**DOCUMENT EXCERPT**:
Content starts
Ever since I was taken to England by my mother when I was a young boy I had a burning desire to return.  In fact during my final school years it was all that I wanted to do.  When I started working at Belvoir Boys I was determined to save my earnings and move to England within a year.  Things happened, drugs being one of them, and I never achieved that.  Instead I started partying and clubbing all weekend, the money I could have saved and paid for my move back to England, all gone up in smoke and down in drink.

Again when I broke up with Billy and started working at Brett's Boys.  It was only going to be for 6 months or so, only long enough for me to save enough money to be able to get away from Australia and move permanently to England.  Unfortunately my drug habit soared out of control within a few months and then Matty came along.  I know that without the distorting effect of drugs that my infatuation with Matty would have been short lived.

But by this stage, even when I contemplated a move overseas - something I often did when Matty was on one of his benders and verbally or physically assaulting me - I couldn't imagine how I would last on a 24 hour flight without drugs.  Even worse what would I do  and how would I cope once I arrived and I wouldn't know where to get drugs from?! It was the same when Matty was verbally or physically abusing me.  I would often think of leaving him but then I would wonder how I would cope without money and therefor without drugs.  I would rather live in fear and misery than go without drugs!

These now seem ridiculously, pathetic thoughts but they were honestly part of the reason why I didn't try and put some money aside and follow my dream.

Even my decision to become a teacher was influenced by my desire to travel.  Teaching was a job which would allow me to travel and work as well.  At the time it seemed a brilliant and attainable goal.  I would pass my degree, work for 3 or 4 years and then move to England where I could easily get a teaching job.  1996 came and I discovered ecstasy.  I didn't forget my dream, I just knew it was unattainable as any money I could have saved was spent on pills.  Instead I read travel books, watched travel documentaries and got stoned and kept dreaming.

It would be another 3 years before I finally got to travel overseas.  It wouldn't be due to my own efforts at saving and curbing my drug habit - it would be because I had met a wonderful partner who would pay for me to travel with him.
Content ends
**ASSIGNED TASK**:
Using the personal account of wanting to move to England, answer these questions in full sentences.
1. Who took the narrator to England as a young boy?
2. How long did the narrator expect the job at Brett's Boys to last?
3. What did the narrator discover in 1996?

**SUPPLIED RECORDS**:
Content starts
Computed values

At the DFT-PBEsol level, SnBa$_{2}$S$_{3}$ (space group P$\bar{3}$m1) shows a calculated band gap E$_{g}$ of 1.40 eV.
According to SCAN+rVV10, AgKF$_{6}$ (space group R$\bar{3}$m) (at 1.5 GPa) has a volume per atom of 13.4 Å^3/atom.
At the DFT-PBEsol level, AlGaSrS$_{4}$ (space group P4/nbm) (on the lattice of BaGaAlS4) shows a calculated min. direct gap of 2.810 eV.
At the TASK level, AlIn$_{3}$SbP$_{3}$ (space group Pm) shows a harmonic mean of the directional hole effective masses of 0.243 m_e.
At the DFT-PBEsol level, Hf$_{2}$S (space group P6$_{3}$/mmc) (+2.4% biaxial strain in the (10-10) plane, other dimensions held) (remark: without LO-TO splitting) shows an ω$_{max}$(Γ) of 292 cm⁻¹.
At the DFT-PBEsol level, TiBaO$_{3}$ (space group P2$_{1}$/m) shows an elastic-constant Debye temperature T$_{D}$ of 324.8 K.
At the PET-OMAD-S (machine-learned potential) level, Ga$_{2}$BaSe$_{2}$Te$_{2}$ (space group Cccm) shows a lowest optical-branch frequency at the BZ center (negative for an imaginary mode) of 29.36 cm⁻¹.
At the vdW-DF3-opt2 level, Ti3WAl2 (space group P4/mmm) shows a volume per atom of 16.0 Å^3/atom.
At the DFT-HSE06 level, MgCuAg$_{2}$ (space group Pmm2) shows a density of states within about 0.2 eV of the Fermi energy of 0.227 states/eV per atom, a Fermi-surface average of v$_{F}$ of 12.35 10⁵ m/s, a G$_{Hill}$ of 25.18 GPa, an E$_{VRH}$ of 68.33 GPa, a polycrystalline Poisson's ratio ν (Hill average) of 0.357 and a polycrystalline longitudinal sound velocity of 3.859 km s⁻¹.
At the DFT-r2SCAN level, ScLaO$_{3}$ (space group P6$_{3}$/mmc) shows a volume per atom of 15.1 Å^3/atom. When ScLaO3 (Pnma) is measured, the volume is 13.31 Å³/atom (diffraction).
At the N12 level, hexagonal PdTe shows a lowest optical-branch frequency at the BZ center (negative for an imaginary mode) of 78.42 cm⁻¹.
At the mBJ level, NaCs$_{3}$Se (space group Pm$\bar{3}$m) shows a harmonic mean of the directional hole effective masses of 1.307 m_e.
According to HSE06+D3(BJ), IBr (space group P2$_{1}$/c) (on the lattice of ICl) has a lowest optical-branch frequency at the BZ center (negative for an imaginary mode) of 18.37 cm⁻¹.
At the DFT-r2SCAN level, TiCa$_{4}$SiO$_{8}$ (space group Cmmm) (remark: doubtful) shows a harmonic mean of the directional hole effective masses of 1.394 m_e.
According to DFT-PBEsol, Pt2CuZn (space group I4/mmm) has a volume per atom of 13.6 Å^3/atom.
According to DFT-HSE06, PdCa$_{5}$ (space group P$\bar{6}$2m) has a volume per atom of 34.9 Å^3/atom.
According to DFT-HSE06, GaPtRhMn (space group F$\bar{4}$3m) has an E$_{f}$ of -0.86 eV per atom.
According to DFT-PBEsol, InScSrO$_{4}$ (space group Cmc2$_{1}$) has a volume per atom of 12.9 Å^3/atom.
At the SevenNet-0 (machine-learned potential) level, NiFeSi$_{8}$ (space group Cmmm) shows a B$_{0}$ of 93 GPa.
At the DFT (LDA) level, MnTe$_{2}$ (space group P$\bar{3}$m1) shows a lowest optical-branch frequency at the BZ center (negative for an imaginary mode) of 96.48 cm⁻¹.
According to optB86b-vdW, BiSn$_{6}$Au$_{3}$Sb$_{2}$ (space group C2/m) (-1.5% uniaxial strain along [001]) has a density of states within about 0.4 eV of the Fermi energy of 0.467 states/eV per atom.
According to DFT-HSE06, RuCuAg$_{2}$ (space group I$\bar{4}$m2) has a calculated band gap E$_{g}$ of 0.00 eV.
At the vdW-DF3-opt1 level, CdCaSi (space group P4/nmm) shows an E$_{f}$ of -0.37 eV per atom.
According to DFT-PBEsol, α-VBiPbO$_{5}$ (at 10 GPa) has a largest O–ligand distance in the first coordination shell of 2.140 Å and a volumetric strain of -16.19 %.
Content ends
**ANSWER SPACE**:
1. The narrator was taken to England by his mother.
2. The job at Brett's Boys was only going to be for 6 months or so.
3. In 1996 the narrator discovered ecstasy.